#35
Hex Grid

This short program produces a tessellated image of a hexagonal grid, similar to chicken wire. It shows that you don’t need a lot of code to make something interesting. A slightly more complicated variation of this program is Project 65, “Shining Carpet.”

Note that this program uses raw strings, which prefix the opening quote with a lowercase r so that the backslashes in the string aren’t interpreted as escape characters.

The Program in Action

Figure 35-1 shows what the output will look like when you run hexgrid.py.

How It Works

The power behind programming is that it can make a computer carry out repetitive instructions quickly and without mistakes. This is how a dozen lines of code can create hundreds, thousands, or millions of hexagons on the screen.

In the Command Prompt or Terminal window, you can redirect a program’s output from the screen to a text file. On Windows, run py hexgrid.py > hextiles.txt to create a text file that contains the hexagons. On Linux and macOS, run python3 hexgrid.py > hextiles.txt. Without the size of the screen as a limit, you can increase the X_REPEAT and Y_REPEAT constants and save the contents to a file. From there, it’s easy to print the file on paper, send it in an email, or post it to social media. This applies to any computer-generated artwork you create.

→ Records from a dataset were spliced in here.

DFT results

- PuCo2Si2 (space group I4/mmm): r2SCAN meta-GGA average volume per atom 14.7 Å^3/atom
{"formula": "WC-type NbN", "sg": "P-6m2", "case": "at 7.5 GPa", "xc": "GGA-PBEsol", "calculated band gap [eV]": 0.00, "experiment": "NbN (phase not stated) at ambient pressure: band gap 0 eV (a metal, no gap)"}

Q: What does DFT-PBE give for TaNb2N5 (Cmc2_1, orthorhombic) (remark: doubtful: it includes the strain energy of another functional's geometry)?
A: The energy of mixing from Ta3N5 and Nb3N5 in the Cmcm structure is 1.548 meV/atom.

DFT results

Q: What does RPBE give for an atomically thin sheet of InSbSe$_3$ (on the lattice of BiSbSe3) (remark: doubtful)?
A: The CBM depth below vacuum is 4.86 eV.

Q: What does PBE give for delafossite cuprous aluminate in R$\bar{3}$m, no. 166 (+1.6% biaxial strain in the (0001) plane)?
A: The calculated bandgap is 1.96 eV.

Task: estimate the rVV10 result for Ge2Y2Te5 in P-3m1 (+0.75% biaxial strain in the (0001) plane).
Answer: a-axis lattice constant 4.397 Å, c-axis length 17.46 Å, D$_{calc}$ 5.458 g cm⁻³, avg. NN distance r$_{NN}$ 3.039 Å, shortest center-to-vertex distance in the Y coordination polyhedron 3.000 Å and largest Y–ligand distance in the first coordination shell 3.258 Å

Q: What does SevenNet-l3i5 (machine-learned potential) give for TiPbO$_2$S in Pmm2, no. 25?
A: The average volume per atom is 16.7 Å³ per atom.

Computed values

hexagonal As1 Cu1 Li2 [P6_3/mmc] by DFT (r2SCAN) => mean atomic volume 14.8 Å^3/atom
1T-NbTe2 by r²SCAN+D4 => mean atomic volume 27.6 Å^3/atom [measured: NbTe2 (C2/m): volume 26.20 Å³/atom (diffraction)]
rhombohedral Na8 O18 Si7 [R-3m] by r²SCAN+rVV10 => mean atomic volume 11.1 Å^3/atom
monoclinic I4 Li1 Mn1 [P2_1/c] by r²SCAN+rVV10 => mean atomic volume 32.3 Å^3/atom
orthorhombic Ba4 Bi1 Fe1 O8 [Cmmm] by DFT (r2SCAN) => mean atomic volume 16.4 Å^3/atom
tetragonal Cr1 Mo4 [I4/m] by DFT (r2SCAN) => mean atomic volume 15.0 Å^3/atom
trigonal H2 O6 P2 Zr1 [P-3m1] by r²SCAN+D4 => mean atomic volume 12.6 Å^3/atom [measured: volume 12.89 Å³/atom (diffraction)]
orthorhombic K2 Te2 Zn1 [Ibam] by HSE06+D3 => mean atomic volume 33.1 Å^3/atom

Computed values

crystal; symmetry; method; result
NpAm4O10; I4/mmm; DFT-r2SCAN; "Bader volume averaged over Np sites 14.9 Å³; Bader volume averaged over Am sites 15.2 Å³; Bader volume averaged over O sites 11.9 Å³"
Ba2PbZrO6; Fm-3m; DFT-r2SCAN; atomic volume 15 Å3/atom
VCrP2; Pmc21; DFT-r2SCAN; formation energy -0.7 eV atom⁻¹
CaU3Ti8O24; P-1; r2SCAN+U; formation energy -3.4 eV atom⁻¹
TaSeS; R3m; r2SCAN+rVV10; "interband ε_2 at 3 eV 5.8; interband ε_2 at 5 eV 9.7"
Cs2MoF7; C2/c; r2SCAN+U; "energy offset ΔE to the next same-spin valence band 0.00 eV; ΔE to VB top of opposite spin 1.63 eV"
HfSe; P63/mmc; DFT-r2SCAN; "Bader volume averaged over Hf sites 15.3 Å³; Bader volume averaged over Se sites 23.1 Å³"
C18H10F6; P-1; r2SCAN+rVV10; "effective mass of holes at an angle of 19° to [1−1−1] 0.19 m_0; effective mass of holes at 15° to the b-axis 1.7 m_0"
Hf3Pd2AuAl3; P-62m; DFT-r2SCAN; average interband ε₂ between 800 and 2500 nm 35
ZnVSF5; P-1; r2SCAN+U; [110]-direction electron mass 2.5 m_0
Hf3Pt5; P4/mmm; DFT-r2SCAN; "avg. Bader charge (Hf) 1.91 e; avg. Bader charge (Pt) -1.15 e"
C8H7BaNO5; P-1; DFT-HSE06; "calculated min. direct gap 3.81 eV; calculated SOC-corrected band gap 3.76 eV"
Sc2NbCo9; R-3m; DFT-r2SCAN; magnetization M 1.0 μB per atom
Mg2FeCo3; R-3m; DFT-r2SCAN; "plasma frequency 6.19 eV; rms band velocity at the Fermi level 5.90 ×10⁵ m/s; electrical resistivity times electron MFP 9.38 ×10⁻¹⁶ Ω m²; lowest Drude plasma frequency 6.16 eV; maximum plasma frequency 6.24 eV; resistivity × MFP along the best axis 8.85 ×10⁻¹⁶ Ω m²"
C2H8Cl3CuN; C2/c; r2SCAN+rVV10; magnetization M 0.0 μB per atom
SrPdRuO6; P312; DFT-r2SCAN; "reflectivity at 450 nm 25 %; reflectivity at 550 nm 25 %; reflectivity at 633 nm 30 %; reflectivity at 650 nm 31 %"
Simulation summary

Ti₄NiBe [P4/mmm], element: Be by PET-OMat, harmonic (on a structure that the potential relaxed and DFT didn't) -> lowest Γ-point optical phonon frequency from a machine-learned potential (negative if imaginary) 118 cm⁻¹, ω_max(Γ) (MLIP, no LO-TO splitting) 443 cm⁻¹, phonon ω_min over cell-doubling q (ML potential, < 0 if imaginary) 60 cm⁻¹, imaginary soft-mode frequency from an ML potential (most negative value, 0 if none) 0 cm⁻¹, phonon ω_max (MLIP) 462 cm⁻¹, ⟨ω_ph⟩ (ML potential) 222 cm⁻¹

Simulation summary

* Th3IrO4H5 (P4/mbm): r2SCAN+rVV10 computed band gap volume deformation potential 1.05 eV, dE_g/dP -7.0 meV per GPa, computed direct-gap volume deformation potential aV 0.77 eV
| compound | symmetry | method | V/N [Å3/atom] | experimental value |
|---|---|---|---|---|
| Hf1 O6 Sr2 Ti1 | Amm2, orthorhombic | PBE | 13.4 | - |
| Ge1 Hf1 O4 | P-421m, tetragonal | r2SCAN | 10.9 | Ge1 Hf1 O4 (I41/a): volume 10.34 Å³/atom (diffraction) |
DFT results

We ran DFT (LDA) on tetragonal AgTi2 (I4/mmm, No. 139) (uniaxial [100] strain of +0.75%) and found that its density of states within about 0.2 eV of the Fermi level is 0.715 states/eV per atom and its mean Fermi velocity is 3.204 10⁵ m/s.
When tetragonal La5As4Sb (I4/mmm, No. 139) (+1.5% (001) biaxial strain) is calculated with WC, the density of states within about 0.2 eV of the Fermi level is 0.093 states/eV per atom.
When Cr3Ni (Pm-3n) is calculated with AM05, the density of states within about 0.2 eV of the Fermi level is 1.450 states/eV per atom.
We ran DFT (LDA) on cubic PtRhMnMg (F-43m, No. 216) and found that its density of states within about 0.2 eV of the Fermi level is 0.450 states/eV per atom, its mean Fermi velocity is 2.662 10⁵ m/s, its spin polarisation near the Fermi level is 53.74 % and its largest spin moment on one atom is 3.310 μB.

 1. """Hex Grid, by Al Sweigart [email protected]
 2. Displays a simple tessellation of a hexagon grid.
 3. This code is available at https://nostarch.com/big-book-small-python-programming
 4. Tags: tiny, beginner, artistic"""
 5. 
 6. # Set up the constants:
 7. # (!) Try changing these values to other numbers:
 8. X_REPEAT = 19  # How many times to tessellate horizontally.
 9. Y_REPEAT = 12  # How many times to tessellate vertically.
10. 
11. for y in range(Y_REPEAT):
12.     # Display the top half of the hexagon:
13.     for x in range(X_REPEAT):
14.         print(r'/ \_', end='')
15.     print()
16. 
17.     # Display the bottom half of the hexagon:
18.     for x in range(X_REPEAT):
19.         print(r'\_/ ', end='')
20.     print()

After entering the source code and running it a few times, try making experimental changes to it. The comments marked with (!) have suggestions for small changes you can make. On your own, you can also try to figure out how to do the following:

• Create tiled hexagons of a larger size.
• Create tiled rectangular bricks instead of hexagons.

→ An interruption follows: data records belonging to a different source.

According to PBE+D3(BJ), a sheet of GeSSe (remark: doubtful) has an E_vac − E_VBM of 5.95 eV.

At the PET-OMat-S (machine-learned potential) level, monoclinic CoPdPtNi2 in Pc (2:2 superlattice) shows a compression modulus of 196 GPa.

At the r²SCAN+rVV10 level, a sheet of PtClBr (two layers, turned 180°, Br over Br) shows an electronic density of states near the Fermi level (within about 0.2 eV) of 1.879 states/eV per atom.

At the DFT (LDA) level, orthorhombic AgAuCuIn in Pmm2 (2:2 superlattice) shows a calculated band gap E_g of 0.00 eV.

According to r²SCAN+rVV10, a 2D sheet of MoSe2 has an electron affinity of 3.86 eV.

According to PET-OMat-S (machine-learned potential), monoclinic TiWV2O8 in P2 (1:1 superlattice) has a cell volume per atom of 11.0 Å³ per atom.

According to optB88-vdW, a sheet of CaCl2 has an E_vac − E_VBM of 8.35 eV.

At the DFT (LDA) level, a 2D sheet of ordered GaSe0.5S0.5 (bilayer, 180° twist, S on top of Se) shows a calculated band gap E_g of 1.64 eV.

At the DFT (PBE) level, tetragonal GeSi2 in I41/amd shows an enthalpy of formation of 0.03 eV per atom.

At the Stillinger-Weber (force field) level, orthorhombic ordered Cd0.5Hg0.5Se0.25S0.25Te0.5 in Pmm2 (1:1 superlattice) shows a Voigt–Reuss–Hill shear modulus of 20.39 GPa and an E_VRH of 53.60 GPa.

At the DFT (r2SCAN) level, Mo2Ni2Cu2AlIr in Pmmm (1 + 1 superlattice) shows an electronic density of states near the Fermi level (within about 0.4 eV) of 0.929 states/eV per atom.

According to DFT (r2SCAN), orthorhombic V2NbCN2 in Amm2 has an enthalpy of formation of -0.85 eV per atom.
DFT results

TcN [No. 44] by r²SCAN => cell volume per atom 11.5 Å³/atom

## Br₇Ce₂Rb (Cmmm, no. 65)
r²SCAN+U results
mean Bader basin volume V_Bader of Rb: 33.6 Å^3
mean Bader basin volume V_Bader of Ce: 20.6 Å^3
mean Bader basin volume V_Bader of Br: 41.3 Å^3

## Cu₃Mn (Pmmn, no. 59)
DFT (r2SCAN) results
shear modulus of elasticity: 52.1 GPa
modulus of elasticity: 139 GPa
Poisson coefficient: 0.33
theoretical density: 8.33 g/cc
hydrostatic bulk modulus: 138 GPa
A^U: 0.56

Simulation summary

crystal, space group, case, functional, remark, result, lab value
monoclinic ordered InSe₀.₅S₀.₅, "P2/m, no. 10", -, DD-RSH-CAM, -, calculated E_g 1.67 eV, -
tetragonal AuNb₇, "P4/mmm, no. 123", -, PET-OMAD-S (machine-learned potential), -, bulk modulus B_0 160 GPa, -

For practice, try re-creating this program with larger hexagon grids, such as the following patterns:

 /   \     /   \     /   \     /   \     /   \     /   \     /   \
/     \___/     \___/     \___/     \___/     \___/     \___/     \
\     /   \     /   \     /   \     /   \     /   \     /   \     /
 \___/     \___/     \___/     \___/     \___/     \___/     \___/
 /   \     /   \     /   \     /   \     /   \     /   \     /   \
/     \___/     \___/     \___/     \___/     \___/     \___/     \

  /     \         /     \         /     \         /     \
 /       \       /       \       /       \       /       \
/         \_____/         \_____/         \_____/         \_____
\         /     \         /     \         /     \         /
 \       /       \       /       \       /       \       /
  \_____/         \_____/         \_____/         \_____/
  /     \         /     \         /     \         /     \
 /       \       /       \       /       \       /       \
/         \_____/         \_____/         \_____/         \_____

Exploring the Program

This is a base program, so there aren’t many options to customize it. Instead, consider how you could similarly program patterns of other shapes.